Another breeder (American Pitbull) who was almost synonymous with the red-nosed strain was Bob Wallace. However, Bob’s basic bloodline was not pure Old Family Red Nose. But in the late 40’s he was looking for the red-nosed strain in order to make an “outcross.” (Bob was a scrupulously careful breeder who planned his breeding’s years in advance). Unfortunately, he found that the strain was nearly gone, most of it having been ruined by careless breeding’s. He managed to obtain seven pure red-noses of high quality whose pedigrees he could authenticate (being pure OFR). The strain was subsequently saved for posterity and in the 1950’s became the fashionable strain in Pit Bull circles. In fact, it was Bob Wallace himself who wrote an article in 1953 called “There Is No Magic in Red Noses” in which he tried to put a damper on the overly enthusiastic claims being made by some of the admirers of the strain. No more fervent admirer of the Old Family Reds ever lived than Wallace, but he obviously felt that the red nose Pit Bull strain could stand on its own merits. Many stains have been crossed with the Old Family Reds at some time in their existence. Consequently, nearly any strain (of American Pitbull) will occasionally throw a red-nosed pup. To many fanciers, these red-nosed individuals are Old Family Red Noses even though the great preponderance of their blood is that of other strains. Sometimes such individuals will fail to measure up and thereby reflect undeserved discredit on the red-nosed strain. However, as Wallace said, the red noses should not be considered invincible either. They produce their share of bad ones as well as good ones-just as all strains do.”

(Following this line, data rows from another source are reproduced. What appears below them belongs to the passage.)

DFT results

Crystal & Symmetry & Functional & Result \\
\hline
Pd$_{3}$BiTe & P2/m & r2SCAN meta-GGA & mean atoms-in-molecules (AIM) charge on Pd -0.21 e; mean atoms-in-molecules (AIM) charge on Bi 0.55 e; mean atoms-in-molecules (AIM) charge on Te 0.07 e \\
ordered SrSe$_{0.75}$S$_{0.25}$ & R-3m & r2SCAN+rVV10 & mean atoms-in-molecules (AIM) charge on Sr 1.51 e; mean atoms-in-molecules (AIM) charge on Se -1.50 e; mean atoms-in-molecules (AIM) charge on S -1.53 e \\
Nb$_{4}$GaB & P4/mcc & r2SCAN meta-GGA & mean atoms-in-molecules (AIM) charge on Nb 0.61 e; mean atoms-in-molecules (AIM) charge on Ga -0.95 e; mean atoms-in-molecules (AIM) charge on B -1.48 e \\
C$_{16}$H$_{13}$BrO$_{2}$S & P-1 & r2SCAN+rVV10 & mean atoms-in-molecules (AIM) charge on C 0.02 e; mean atoms-in-molecules (AIM) charge on H 0.06 e; mean atoms-in-molecules (AIM) charge on O -1.24 e; mean atoms-in-molecules (AIM) charge on S 1.38 e; mean atoms-in-molecules (AIM) charge on Br -0.08 e \\
BeGa2I4 & Cm & r2SCAN+rVV10 & mean atoms-in-molecules (AIM) charge on Be 1.62 e; mean atoms-in-molecules (AIM) charge on Ga 0.57 e; mean atoms-in-molecules (AIM) charge on I -0.69 e \\
C$_{12}$H$_{18}$ & R-3 & r2SCAN+rVV10 & mean atoms-in-molecules (AIM) charge on C -0.03 e; mean atoms-in-molecules (AIM) charge on H 0.02 e \\
Zr$_{7}$In$_{3}$ & C2/m & r2SCAN meta-GGA & mean atoms-in-molecules (AIM) charge on Zr 0.55 e; mean atoms-in-molecules (AIM) charge on In -1.28 e \\
Ti$_{4}$GaSnN$_{2}$ & P-6m2 & r2SCAN meta-GGA & mean atoms-in-molecules (AIM) charge on Ti 1.44 e; mean atoms-in-molecules (AIM) charge on Ga -1.01 e; mean atoms-in-molecules (AIM) charge on Sn -0.92 e; mean atoms-in-molecules (AIM) charge on N -1.92 e \\
CaAg$_{2}$IrF$_{8}$ & P2/m & r2SCAN meta-GGA & mean atoms-in-molecules (AIM) charge on Ag 0.89 e; mean atoms-in-molecules (AIM) charge on Ca 1.71 e; mean atoms-in-molecules (AIM) charge on Ir 2.03 e; mean atoms-in-molecules (AIM) charge on F -0.69 e \\
BaCaAu$_{2}$In & I-4m2 & r2SCAN meta-GGA & mean atoms-in-molecules (AIM) charge on Ba 1.30 e; mean atoms-in-molecules (AIM) charge on Ca 1.34 e; mean atoms-in-molecules (AIM) charge on Au -1.22 e; mean atoms-in-molecules (AIM) charge on In -0.20 e \\
Ba$_{2}$NiTe$_{4}$O$_{10}$Cl$_{2}$ & P-1 & r2SCAN+U & mean atoms-in-molecules (AIM) charge on Ba 1.67 e; mean atoms-in-molecules (AIM) charge on Ni 1.28 e; mean atoms-in-molecules (AIM) charge on Te 2.34 e; mean atoms-in-molecules (AIM) charge on Cl -0.74 e; mean atoms-in-molecules (AIM) charge on O -1.25 e \\
AgCu$_{2}$Se$_{3}$ & Cc & r2SCAN meta-GGA & mean atoms-in-molecules (AIM) charge on Ag 0.37 e; mean atoms-in-molecules (AIM) charge on Cu 0.50 e; mean atoms-in-molecules (AIM) charge on Se -0.46 e \\
Cu$_{3}$InTiTe$_{4}$ & P2$_{1}$/m & r2SCAN+rVV10 & mean atoms-in-molecules (AIM) charge on Cu 0.14 e; mean atoms-in-molecules (AIM) charge on In 0.62 e; mean atoms-in-molecules (AIM) charge on Ti 1.44 e; mean atoms-in-molecules (AIM) charge on Te -0.62 e \\
Dy$_{3}$FeGaS$_{7}$ & P6$_{3}$ & r2SCAN meta-GGA & mean atoms-in-molecules (AIM) charge on Dy 1.99 e; mean atoms-in-molecules (AIM) charge on Fe 1.07 e; mean atoms-in-molecules (AIM) charge on Ga 1.32 e; mean atoms-in-molecules (AIM) charge on S -1.19 e \\
RhAsP & P2$_{1}$/c & r2SCAN meta-GGA & mean atoms-in-molecules (AIM) charge on Rh -0.06 e; mean atoms-in-molecules (AIM) charge on As 0.15 e; mean atoms-in-molecules (AIM) charge on P -0.09 e \\
C$_{4}$H$_{6}$N$_{4}$O$_{8}$ & P-1 & r2SCAN+rVV10 & mean atoms-in-molecules (AIM) charge on C 0.19 e; mean atoms-in-molecules (AIM) charge on H 0.10 e; mean atoms-in-molecules (AIM) charge on O -0.44 e; mean atoms-in-molecules (AIM) charge on N 0.53 e \\
Sc$_{4}$Ru$_{7}$Ge$_{6}$ & Im-3m & r2SCAN meta-GGA & mean atoms-in-molecules (AIM) charge on Sc 1.62 e; mean atoms-in-molecules (AIM) charge on Ru -0.64 e; mean atoms-in-molecules (AIM) charge on Ge -0.34 e \\
GdHfF$_{7}$ & P2$_{1}$ & r2SCAN meta-GGA & mean atoms-in-molecules (AIM) charge on Gd 2.41 e; mean atoms-in-molecules (AIM) charge on Hf 2.94 e; mean atoms-in-molecules (AIM) charge on F -0.76 e \\
Nb$_{3}$Mo$_{2}$ & I4/mmm & r2SCAN meta-GGA & mean atoms-in-molecules (AIM) charge on Nb 0.41 e; mean atoms-in-molecules (AIM) charge on Mo -0.61 e \\
SrPdO3 & Pnma & r2SCAN meta-GGA & mean atoms-in-molecules (AIM) charge on Sr 1.63 e; mean atoms-in-molecules (AIM) charge on Pd 1.45 e; mean atoms-in-molecules (AIM) charge on O -1.03 e \\
C$_{20}$H$_{18}$N$_{2}$O$_{6}$ & P-1 & r2SCAN+rVV10 & mean atoms-in-molecules (AIM) charge on C 0.42 e; mean atoms-in-molecules (AIM) charge on H 0.06 e; mean atoms-in-molecules (AIM) charge on O -1.17 e; mean atoms-in-molecules (AIM) charge on N -1.23 e \\
Fr$_{6}$Br$_{3}$Cl$_{2}$ & C2/m & r2SCAN+rVV10 & mean atoms-in-molecules (AIM) charge on Fr 0.77 e; mean atoms-in-molecules (AIM) charge on Br -0.85 e; mean atoms-in-molecules (AIM) charge on Cl -0.88 e \\
Co$_{2}$GeTa$_{4}$Se$_{12}$ & C2/m & r2SCAN+rVV10 & mean atoms-in-molecules (AIM) charge on Co 0.23 e; mean atoms-in-molecules (AIM) charge on Ge 0.55 e; mean atoms-in-molecules (AIM) charge on Ta 1.74 e; mean atoms-in-molecules (AIM) charge on Se -0.66 e \\
BAsO$_{3}$ & P-1 & r2SCAN+rVV10 & mean atoms-in-molecules (AIM) charge on B 2.43 e; mean atoms-in-molecules (AIM) charge on As 1.88 e; mean atoms-in-molecules (AIM) charge on O -1.44 e \\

As a strain, the Old Family Red Nose has several things going for it. First, it is renowned for its gameness (there has been more than one OFRN Pit Bull Story about the gameness of the Old Family Red Nose Pitbull). Second, some of the most reputable breeders in all pit bull history have contributed to the preservation and development of the strain. People like Lightner, McClintock. Menefee and Wallace, to mention just a few. Finally, as McNolty said in his 30-30 Journal (1967) “Regardless of one’s historical perspective, these old amber-eyed, red-nosed, red-toe-nailed, red-coated dogs represent some of the most significant pit bull history and tradition that stands on four legs today.” End quote. The “OFR Strain” is a one of a kind. They produce beautiful pitbull puppies who grow up to be objects of beauty. Here is one last comment from Richard Stratton when asked about the nose color of the red nose APBT is from the book This is The American Pit Bull Terrier on Page 128. He writes “Recently (*this book was printed in 1974), I compared the current U.K.C. American (Pit) Bull standard with an old one appearing in the July 1940 issue of Bloodlines.” He goes on to say “the old standard does not mention color, but the new one states “black is preferred.” Why are the red nosed Pit Bulls discriminated against? Stratton answered “obviously, whoever made out the new standard was not overly familiar with the strains of Pit Bulls. It would be downright ludicrous to have one of the most prestigious strains in all of Pit Bull history discriminated against!” End quote.